Chinese photographer challenges stereotypes by capturing images of senior fashion
Published: Dec 04, 2020 02:26 AM Updated: Dec 03, 2020 10:26 PM

Photo: Courtesy of Qin Xiao

When Chinese photographer Qin Xiao began taking pictures of elderly passersby on the street to highlight and show their fashion choices to the public, he never imagined that the project would end up changing stereotypes about seniors. 

Qin Xiao, who was a commercial photographer, has been obsessed with street photography since 2011. He told the Global Times on Thursday that it is because he loves observing human's natural state.

Qin is often drawn by passersby on the streets whenever he walks around Shanghai, one of China's youngest modern cities. He first started out in 2011 by taking pictures of young people with fashionable taste on the streets for a Japanese website, but he soon found himself attracted by the fashion choices of the elderly.

"When shooting young people on streets, I found that the elderly can also dress very attractively and have their own styles, so I started recording senior people's fashion starting from 2017," Qin said.

Through his photography and observation over the years, Qin began noticing some of the differences between the younger and older generations when it came to fashion. While young people prefer chasing after the latest fashion trends, the elderly seem more constant, with their choices becoming in a way their own special fashion trend.

Qin has categorized the several kinds of clothing styles he has noticed senior citizens wearing. Some seniors do not seem to purposely dress up, but their natural look holds a lot of charm for Qin's camera.

Photo: Courtesy of Qin Xiao

Like in one photo Qin showed to the Global Times, a man who looks to be in his 60s can be seen walking leisurely down the street with two bags of vegetables. Qin explained that the man had just walked out of a grocery store.

The man wears a white shirt and trousers that are rolled up at the bottom, so that a pair of orange leather shoes can be seen. A clear plastic bag is in his left hand, while the right sports a blue bag. His clothing seems casual but colors come together very harmoniously.

Other seniors may prefer colorful clothes with a variety of patterns. In another photo, there is a man wearing a multi-colored shirt who sits on a chair in an unconstrained pose. Qin said that if a younger man had worn that shirt, he wouldn't be able to rein in so many colors, but this senior man with full of life experience is able to display the shirt's real charm.

The elderly in Qin's photos have broken free of the many stereotypes people have about senior citizens, including that they are boring and unfashionable.
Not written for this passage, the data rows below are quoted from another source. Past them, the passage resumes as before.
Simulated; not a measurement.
{"formula": "Mg3Sb2", "space_group": "P-3m1", "property": "point defect", "of": {"defect": "Tm on Mg's site", "site": ["Mg", "1a", 0, 0, 0]}, "method": {"name": "r²SCAN+rVV10 supercell at one k-point, searched from several starting structures in PBEsol, corrected for its size, and set against HSE06's band edges, with the 4f electrons of Tm held in the core, as many as Tm³⁺ has", "program": "VASP 6.6.1, with our DFT code for the band edges and the permittivity, and pydefect 0.10.1 for the correction", "known_error": "This sort of defect wasn't checked systematically, but donors' levels deeper than 0.1 eV were 0.4 eV from measured ones on average, and anion vacancies' 0.6 eV; any level at which the 4f shell of Tm gains or loses an electron is missing, and so is any charge that needs one; formation energies were 0.5 eV off for Schottky and Frenkel pairs, nearly all in halides, and a like calculation of neutral oxygen vacancies was 0.8 eV off."}, "notes": ["Charges from +1 to −1 were calculated, in a supercell of 50 atoms whose images lie 10.7 Å apart. There, at one mean-value k-point, away from Γ, VASP relaxed eleven defect structures with PBEsol, and then, with r²SCAN+rVV10, the best at each charge that the defect held. A relaxation stops, often at its first step in the second functional, once it is predicted to gain under 4 meV more in the first or 8 meV in the second, and that gain is counted. One that runs out of steps may have up to 50 meV left. The size correction (after Kumagai and Oba) uses a static permittivity of 25 to 27 by axis. Of two sites it is on the one that is lowest at a charge of +1, by 0.79 eV in PBEsol. Its other charges were started only there, and on another site its levels may differ.", "The remaining notes are on the crystal's structure and ground state.", "A real form can lie above another if it is made at high pressure or temperature. DFT can also misrank two forms, as r²SCAN puts rutile above anatase, and hcp Co above bcc.", "Without spin–orbit coupling, a narrow gap in r²SCAN+rVV10 of a compound of Sb, Te, Hg or Tl can be too wide as well as too narrow.", "With spin–orbit coupling a gap in r²SCAN+rVV10 is usually too narrow, so it needn't be nearer the real one than the gap without."], "caution": "Some of these results are doubtful; see the notes after them.", "values": {"host_band_gap_eV": 0.62, "stable_charges": [1, 0], "transition_levels": [{"charges": "+1/0", "above_valence_band_eV": 0.59, "below_conduction_band_eV": 0.03, "kind": "probably a shallow donor"}], "formation_energy_with_fermi_level_at_valence_band_top_eV": {"+1": -0.31, "0": 0.28}, "formation_energy_with_fermi_level_in_mid_gap_eV": 0.0, "growth_for_these_energies": {"favours_the_defect": "most", "chemical_potentials_from_elements_at_0_K_eV": {"Tm": -1.44, "Mg": 0.0}, "in_equilibrium_with": ["elemental Mg", "solid TmSb from the Materials Project"]}, "unpaired_electrons_outside_4f_shells": {"+1": 0, "0": 1}}, "structure": {"cell": {"a": 4.554, "c": 7.216}, "sites": [["Mg", "1a", 0, 0, 0], ["Mg", "2d", "1/3", "2/3", 0.3666], ["Sb", "2d", "1/3", "2/3", 0.7721]], "relaxed_in": "r²SCAN+rVV10", "starting_structure": "a measured one from the Crystallography Open Database"}, "ground_state": {"method": "r²SCAN+rVV10", "program": "our DFT code", "energy_above_hull_meV_per_atom": 7, "magnetic_order": "none"}, "notes_on_the_results": {"notes": ["Aligned by the mean electrostatic potential, HSE06's valence-band top lies 0.16 eV below r²SCAN+rVV10's, and its conduction-band bottom 0.06 eV below r²SCAN+rVV10's, whose gap is 0.52 eV with the supercell's settings. These values leave out spin–orbit coupling, which narrows the ground state's gap by 0.12 eV. Unless it is said below, a deep level stays put while those edges move, so its depth changes by that edge's shift.", "At a charge of 0 the electron has a wide orbital made of the band's own states, so that electron's energy is counted from the conduction-band bottom, and moves with it from r²SCAN to HSE06.", "At a charge of +1, it has 6 Sb at 3.11 Å and 6 Mg at 3.74 to 3.77 Å, where Mg had 6 Sb at 3.10 Å and 6 Mg at 3.73 Å. At a charge of 0, with one unpaired electron, it has 6 Sb at 3.10 Å and 6 Mg at 3.74 Å, where Mg had 6 Sb at 3.10 Å and 6 Mg at 3.73 Å.", "The 4f electrons of Tm are held in the core, so any band edge, level or trapping that they would bring is left out. At a charge of −1 the extra electrons spread widely from each of the search's usual starting structures that settled in PBEsol, whose conduction band lies too low. So four distorted starting structures were relaxed again at a k-point where that band lies 0.35 eV higher. None gave a settled structure with those electrons localised in the gap. A DX centre isn't ruled out.", "With the Fermi level at the valence-band top, the formation energy is 1.08 eV at a charge of −1. By these runs that charge is never stable, and in a larger cell the defect may not keep it.", "With the Fermi level less than 0.31 eV above the valence-band top its energy is below zero, so it would form until it had pushed the Fermi level back.", "The level (+1/0) is probably shallow, since nearly all of its depth is the correction for the cell's size. Only the nearest neighbours are listed, so longer bonds may be left out.", "The remaining notes are on the crystal's structure and ground state.", "The crystal lies 7 meV per atom above another structure of this formula, one from the Materials Project in space group Ia-3."]}, "run_times": {"this_property": ["Our DFT code, r²SCAN single point, 2 runs (5 atoms): 3 s (100 k-points) and 4 s (320 k-points) on 4 vCPUs (AMD EPYC).", "Our DFT code, r²SCAN single point with band energies, 4 runs (5 atoms): from 4 s (240 k-points, bands at 12 k-points) to 7 s (240 k-points, bands at 118 k-points) on 4 vCPUs (AMD EPYC), summing to 23 s.", "Our DFT code, HSE06 single point with band energies (5 atoms, 144 k-points, bands at 2 k-points): 33 s on 16 vCPUs (AMD EPYC).", "Our DFT code, r²SCAN DFPT Γ-point phonons, permittivity and Born charges with their ground state (5 atoms, 144 k-points, 1,152-point k-mesh for the density and further k-points of its own for the field's response): 46 s on 16 vCPUs (AMD EPYC).", "pydefect, finite-size charge corrections, 11 runs: 2 to 3 s each on 4 vCPUs (AMD EPYC), summing to 26 s.", "Its runs, timed or not, include those on the perfect crystal, and any on an element, but not those behind its hull of competing phases."]}}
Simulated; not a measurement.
{"formula": "CuCoO2", "space_group": "R-3m", "property": "relaxed structure and formation energy", "method": {"name": "r²SCAN+U (U = 2.3 eV on Co)", "program": "dft", "known_error": "On oxides and halides with a U in our tests, it missed measured formation enthalpies by 0.03 eV per atom and volumes by 1% on average. Its competing phases and elements may have used any of our builds. Put on one zero, their energies agreed within 0.13 meV per atom in nine of ten, but about one magnetic run in fifty ended in another state."}, "notes": ["A learned potential took the relaxation's first steps, and DFT finished it. No distortion of lower symmetry was looked for, except any that an order of spins or orbitals brings, so the crystal may be unstable against one.", "The hull is built from a list of measured and predicted phases of these elements, in the same method. Most of those were relaxed by a learned potential and then loosely by DFT, which in a few left the potential's cell as it was.", "The energies of the metals with a U, and of O₂, F₂ and Cl₂, each have a shift that is fitted to measured formation enthalpies.", "The formation energy is relative to fcc Cu, Co's fitted energy and O₂'s fitted energy.", "r²SCAN binds monovalent Cu in oxides too weakly against divalent Cu and the metal, by about 0.1 eV for each Cu atom in our test against measurement. So it makes Cu₂O unstable against CuO and Cu, though the real one is stable.", "r²SCAN+U puts Cu's and Ag's filled d levels too high, so such a compound's gap is typically 0.8 to 1.5 eV too narrow, and can close."], "caution": "Some of these results are doubtful; see the notes after them.", "values": {"formation_energy_eV_per_atom": -1.051, "energy_above_hull_meV_per_atom": 0, "band_gap_eV": 1.33, "gap_is_direct": false, "least_direct_gap_eV": 2.0, "density_g_per_cm3": 6.54, "volume_Å3_per_atom": 9.81, "magnetic_order": "none", "dimensions_of_bonding": 3, "is_polar": false, "nearest_neighbours_Å": {"Cu–O": 1.84, "Co–O": 1.91}, "neighbours": {"Cu": "2 O at 1.84 Å (180° apart) and 6 Cu at 2.84 Å", "Co": "6 O at 1.91 Å [CoO₆ octahedron, angles 84 to 96°]", "O": "1 Cu at 1.84 Å and 3 Co at 1.91 Å"}, "shortest_distances_of_other_pairs_Å": {"Co–Co": 2.84, "Cu–Co": 3.26}, "lowest_mixture_of_other_formulas": [{"formula": "Co3O4", "space_group": "Fd-3m", "share_of_atoms": 0.583, "formation_energy_eV_per_atom": -1.309, "structure_is_from": "the Materials Project"}, {"formula": "CuO", "space_group": "C2/c", "share_of_atoms": 0.333, "formation_energy_eV_per_atom": -0.845, "structure_is_from": "the Materials Project"}, {"formula": "Cu", "share_of_atoms": 0.083}], "energy_above_that_mixture_meV_per_atom": -6}, "measured": ["Measured: volume 10.05 Å³/atom (diffraction)."], "structure": {"cell": {"a": 2.837, "c": 16.889}, "sites": [["Cu", "3a", 0, 0, 0], ["Co", "3b", 0, 0, 0.5], ["O", "6c", 0, 0, 0.1088]], "relaxed_in": "r²SCAN+U (U = 2.3 eV on Co)", "before_relaxation": {"source": "a calculated one from the Materials Project", "space_group": "R-3m", "cell": {"a": 2.868, "c": 16.997}, "sites": [["Cu", "3a", 0, 0, 0], ["Co", "3b", 0, 0, 0.5], ["O", "6c", 0, 0, 0.109]]}}, "notes_on_the_results": {"notes": ["One compound that might be among its lowest competing phases, Cu₅Co₁₉O₃₂ (structure by analogy, space group R3m, with 56 atoms in its primitive cell), went uncalculated, so the energy above the hull may be too low.", "Through its 6 O, Co shares edges with 6 Co. That count leaves out Cu.", "Another structure of this formula, one built by analogy with a form of CuFeO₂, in space group P6_3/mmc, is level with the crystal, and has nearly the same volume.", "The relaxed crystal is itself among the listed phases, one from the Materials Project, and the Materials Project or the COD lists a sample in its space group.", "This is the lowest state found from five collinear starts. With the two compared states relaxed and with the full k-points, this state lies 613 meV per Co below parallel spins.", "Occupations of the d shells' natural orbitals, out of 1 for each spin, with U = 2.3 eV on Co: Co, 0.99 × 3, 0.33 × 2 in both spins.", "A run that starts from free atoms' orbitals, with high parallel spins, ends instead in another insulating state with moments of 3.0 μB. That lies 302 meV per atom above the lowest state that a search of the orbitals finds, with both on a starting guess that a learned potential had relaxed and DFT hadn't.", "The band gap is indirect, from a point near k = (0.33, 0.27, 1.5) to a point near k = (0, 0.32, 0.94). The least direct gap lies at a point near k = (0.01, 0.4, 0.93). Here k is in the reciprocal axes of the conventional cell."]}, "run_times": {"relaxation_and_ground_state": ["The learned potential PET-OMat, first guess at the structure, which DFT may not use (4 atoms): 15 s on 4 vCPUs (AMD EPYC).", "r²SCAN+U single point, 17 runs: from 6 s (4 atoms, 196 k-points, light settings) to 47 s (8 atoms, 200 k-points, spin-polarised, light settings) on 4 vCPUs (Intel Xeon), summing to 5.1 min.", "r²SCAN+U search for the lowest filling of the orbitals, 2 runs (4 atoms, spin-polarised, light settings): 35 s (64 k-points) and 1.8 min (50 k-points) on 4 vCPUs (Intel Xeon).", "r²SCAN+U relaxation, 2 runs (4 atoms): 8 s (256 k-points, 5 steps) and 2.6 min (1,024 k-points, spin-polarised, 11 steps) on 4 vCPUs (Intel Xeon).", "r²SCAN+U relaxation, 2 runs (4 atoms, spin-polarised): 17 s (882 k-points, 2 steps) and 35 s (980 k-points, 9 steps) on 16 vCPUs (Intel Xeon).", "r²SCAN+U single point with band energies, 4 runs (4 atoms, 1,323 k-points): from 12 s (bands at 15 k-points) to 16 s (bands at 158 k-points) on 4 vCPUs (Intel Xeon), summing to 55 s.", "Together these used 59 vCPU-minutes."]}}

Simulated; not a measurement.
{"formula": "ZrTiPt2Sn2", "space_group": "Pm", "property": "relaxed structure and formation energy", "method": {"name": "r²SCAN", "program": "dft", "known_error": "On alloys and other crystals with few anions or none in our tests, it missed measured formation enthalpies by 0.05 eV per atom and volumes by 1.5% on average. Its competing phases and elements may have used any of our builds. Put on one zero, their energies agreed within 0.13 meV per atom in nine of ten, but about one magnetic run in fifty ended in another state."}, "notes": ["A learned potential took the relaxation's first steps, and DFT finished it. No distortion of lower symmetry was looked for, except any that an order of spins or orbitals brings, so the crystal may be unstable against one.", "The values with spin–orbit coupling rest on a further run, with no atom moved. All the others leave it out.", "The hull is built from a list of measured and predicted phases of these elements, in the same method. Most of those were relaxed by a learned potential and then loosely by DFT, which in a few left the potential's cell as it was.", "In our tests the cohesive energies of 22 transition metals missed by 0.4 eV per atom on average, and a compound carries its elements' errors in proportion.", "A label such as Zr1 counts that element's sites, in the structure's order.", "Our list of phases has no other structure of this formula, so none was compared.", "In an intermetallic compound, boride, carbide or silicide of a transition metal, the gap in r²SCAN can be too wide as well as too narrow.", "With spin–orbit coupling a gap in r²SCAN is usually too narrow, so it needn't be nearer the real one than the gap without."], "caution": "Some of these results are doubtful; see the notes after them.", "structure": {"cell": {"a": 8.89, "b": 4.446, "c": 13.334, "beta": 109.46}, "sites": [["Zr", "1a", 0, 0, 0], ["Zr", "1a", 0.2504, 0, 0.4985], ["Zr", "1a", 0.5012, 0, 0], ["Zr", "1b", 0.1243, 0.5, 0.7481], ["Ti", "1a", 0.7479, 0, 0.4967], ["Ti", "1b", 0.3761, 0.5, 0.2499], ["Ti", "1b", 0.6243, 0.5, 0.7466], ["Ti", "1b", 0.8748, 0.5, 0.2501], ["Pt", "1a", 0.1865, 0, 0.8741], ["Pt", "1a", 0.4402, 0, 0.3715], ["Pt", "1a", 0.6869, 0, 0.8699], ["Pt", "1a", 0.9328, 0, 0.3727], ["Pt", "1b", 0.0639, 0.5, 0.1298], ["Pt", "1b", 0.3182, 0.5, 0.6244], ["Pt", "1b", 0.5666, 0.5, 0.1292], ["Pt", "1b", 0.8064, 0.5, 0.6199], ["Sn", "1a", 0.1257, 0, 0.2513], ["Sn", "1a", 0.3787, 0, 0.7488], ["Sn", "1a", 0.6263, 0, 0.2508], ["Sn", "1a", 0.8686, 0, 0.7438], ["Sn", "1b", 0.2522, 0.5, 0.0038], ["Sn", "1b", 0.5019, 0.5, 0.4954], ["Sn", "1b", 0.7503, 0.5, 0.9988], ["Sn", "1b", 0.9948, 0.5, 0.4965]], "relaxed_in": "r²SCAN", "before_relaxation": {"source": "a calculated one from the Open Quantum Materials Database", "space_group": "Pm", "cell": {"a": 8.931, "b": 4.468, "c": 13.397, "beta": 109.46}, "sites": [["Zr", "1a", 0, 0, 0], ["Zr", "1a", 0.2502, 0, 0.4982], ["Zr", "1a", 0.5012, 0, 0], ["Zr", "1b", 0.1242, 0.5, 0.7478], ["Ti", "1a", 0.748, 0, 0.4968], ["Ti", "1b", 0.3762, 0.5, 0.2499], ["Ti", "1b", 0.6244, 0.5, 0.7467], ["Ti", "1b", 0.8749, 0.5, 0.25], ["Pt", "1a", 0.1865, 0, 0.8739], ["Pt", "1a", 0.4403, 0, 0.3715], ["Pt", "1a", 0.6868, 0, 0.8699], ["Pt", "1a", 0.9327, 0, 0.3724], ["Pt", "1b", 0.0641, 0.5, 0.1299], ["Pt", "1b", 0.3181, 0.5, 0.6243], ["Pt", "1b", 0.5666, 0.5, 0.1293], ["Pt", "1b", 0.8064, 0.5, 0.6199], ["Sn", "1a", 0.1259, 0, 0.2512], ["Sn", "1a", 0.3786, 0, 0.7487], ["Sn", "1a", 0.6263, 0, 0.2508], ["Sn", "1a", 0.8686, 0, 0.7439], ["Sn", "1b", 0.2522, 0.5, 0.0037], ["Sn", "1b", 0.5019, 0.5, 0.4954], ["Sn", "1b", 0.7503, 0.5, 0.9989], ["Sn", "1b", 0.9946, 0.5, 0.4963]]}}, "values": {"formation_energy_eV_per_atom": -1.032, "energy_above_hull_meV_per_atom": 12, "cohesive_energy_eV_per_atom": 5.74, "band_gap_eV": 1.06, "gap_is_direct": false, "least_direct_gap_eV": 1.07, "density_g_per_cm3": 10.25, "volume_Å3_per_atom": 20.71, "magnetic_order": "none", "formation_energy_with_spin_orbit_eV_per_atom": -1.028, "band_gap_with_spin_orbit_eV": 0.93, "least_direct_gap_with_spin_orbit_eV": 0.96, "dimensions_of_bonding": 3, "is_polar": true, "nearest_neighbours_Å": {"Pt–Sn": 2.66, "Ti–Pt": 2.67, "Zr–Pt": 2.72}, "neighbours": {"Zr1, Zr2, Zr3 and Zr4": "4 Pt at 2.72 to 2.77 Å and 6 Sn at 3.11 to 3.22 Å", "Ti1, Ti2, Ti3 and Ti4": "4 Pt at 2.67 to 2.71 Å and 6 Sn at 3.09 to 3.17 Å", "Pt1": "4 Zr (1 at 2.72, 2 at 2.73 and 1 at 2.74 Å) and 4 Sn (3 at 2.76 and 1 at 2.78 Å)", "Pt2, Pt4 and Pt8": "4 Sn at 2.66 to 2.72 Å, 3 Ti at 2.69 to 2.71 Å and 1 Zr at 2.76 to 2.77 Å", "Pt3, Pt5 and Pt7": "4 Sn at 2.68 to 2.75 Å, 2 Ti at 2.68 to 2.71 Å and 2 Zr at 2.75 to 2.76 Å", "Pt6": "1 Ti at 2.67 Å, 4 Sn (2 at 2.72, 1 at 2.74 and 1 at 2.81 Å) and 3 Zr (2 at 2.73 and 1 at 2.75 Å)", "Sn1 and Sn6": "4 Pt at 2.66 to 2.74 Å, 2 Zr at 3.11 to 3.16 Å and 4 Ti at 3.09 to 3.16 Å", "Sn2": "4 Pt (1 at 2.68, 2 at 2.72 and 1 at 2.76 Å), 2 Ti at 3.12 Å and 4 Zr (1 at 3.15, 1 at 3.16 and 2 at 3.17 Å)", "Sn3": "4 Pt (2 at 2.67 and 2 at 2.70 Å), 5 Ti (1 at 3.09 and 4 at 3.14 Å) and 1 Zr at 3.15 Å", "Sn4 and Sn8": "4 Pt at 2.69 to 2.81 Å, 3 Ti at 3.10 to 3.12 Å and 3 Zr at 3.16 to 3.22 Å", "Sn5": "4 Pt (2 at 2.74 and 2 at 2.76 Å), 1 Ti at 3.09 Å and 5 Zr (4 at 3.15 and 1 at 3.21 Å)", "Sn7": "4 Pt at 2.75 Å, 4 Zr at 3.14 Å and 2 Ti at 3.16 and 3.17 Å"}, "lowest_mixture_of_other_formulas": [{"formula": "TiPtSn", "space_group": "F-43m", "share_of_atoms": 0.5, "formation_energy_eV_per_atom": -0.935, "structure_is_from": "the Materials Project"}, {"formula": "ZrPtSn", "space_group": "F-43m", "share_of_atoms": 0.5, "formation_energy_eV_per_atom": -1.153, "structure_is_from": "the Materials Project"}], "energy_above_that_mixture_meV_per_atom": 12}, "notes_on_the_results": {"notes": ["The formation energy is relative to ω-Zr (lower in r²SCAN than its usual form), ω-Ti (lower in r²SCAN than its usual form), fcc Pt and grey Sn.", "No moments survive from a start with parallel spins.", "The band gap is indirect, from Γ to the zone-boundary point k = (0, 0.5, 0.5). The least direct gap lies at Γ. Here k is in the reciprocal axes of the conventional cell.", "Its band edges weren't searched for again with spin–orbit coupling, so its gap with that may be too wide."]}, "run_times": {"relaxation_and_ground_state": ["The learned potential PET-MAD, first guess at the structure, which DFT may not use (24 atoms): 12 s on 4 vCPUs (AMD EPYC).", "r²SCAN single point, 2 runs (24 atoms, 18 k-points): 24 s and 44 s (spin-polarised) on 4 vCPUs (AMD EPYC).", "r²SCAN single point (24 atoms, 72 k-points): 24 s on 16 vCPUs (AMD EPYC).", "r²SCAN relaxation (24 atoms, 18 k-points, 5 steps): 19 s on 16 vCPUs (AMD EPYC).", "r²SCAN single point with band energies, 2 runs (24 atoms, 18 k-points): 21 s (bands at 21 k-points) and 38 s (bands at 72 k-points) on 16 vCPUs (AMD EPYC).", "r²SCAN single point with band energies (24 atoms, 18 k-points, bands at 11 k-points): 43 s on 4 vCPUs (AMD EPYC).", "r²SCAN+SOC single point with band energies (24 atoms, 18 k-points, bands at 12 k-points): 55 s on 16 vCPUs (AMD EPYC).", "Together these used 50 vCPU-minutes."]}}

They are lively and colorful, and clearly possess their own understanding of fashion.

Qin has registered an account on China's Twitter-like Sina Weibo and an Instagram account called Senior Fashion Hub, on which he posts these photos to share the beauty of senior citizens and show young people how wonderful their lives can be. 

He has also held four photography exhibitions at various galleries. 

"One of my friends had no reaction when she heard about my photography project for the first time, but when she saw the photos at an exhibition, I could see her eyes light up and I knew she had been touched."

Qin said he hopes to hold an exhibition in a park near his home and invite some senior residents to appreciate his work and discover how attractive they can be.

"After seeing my photos, an owner of a bookstore told me my works are recording today's China."

He also plans to expand beyond Shanghai and go to more places in China and even abroad to collect more images of senior fashion.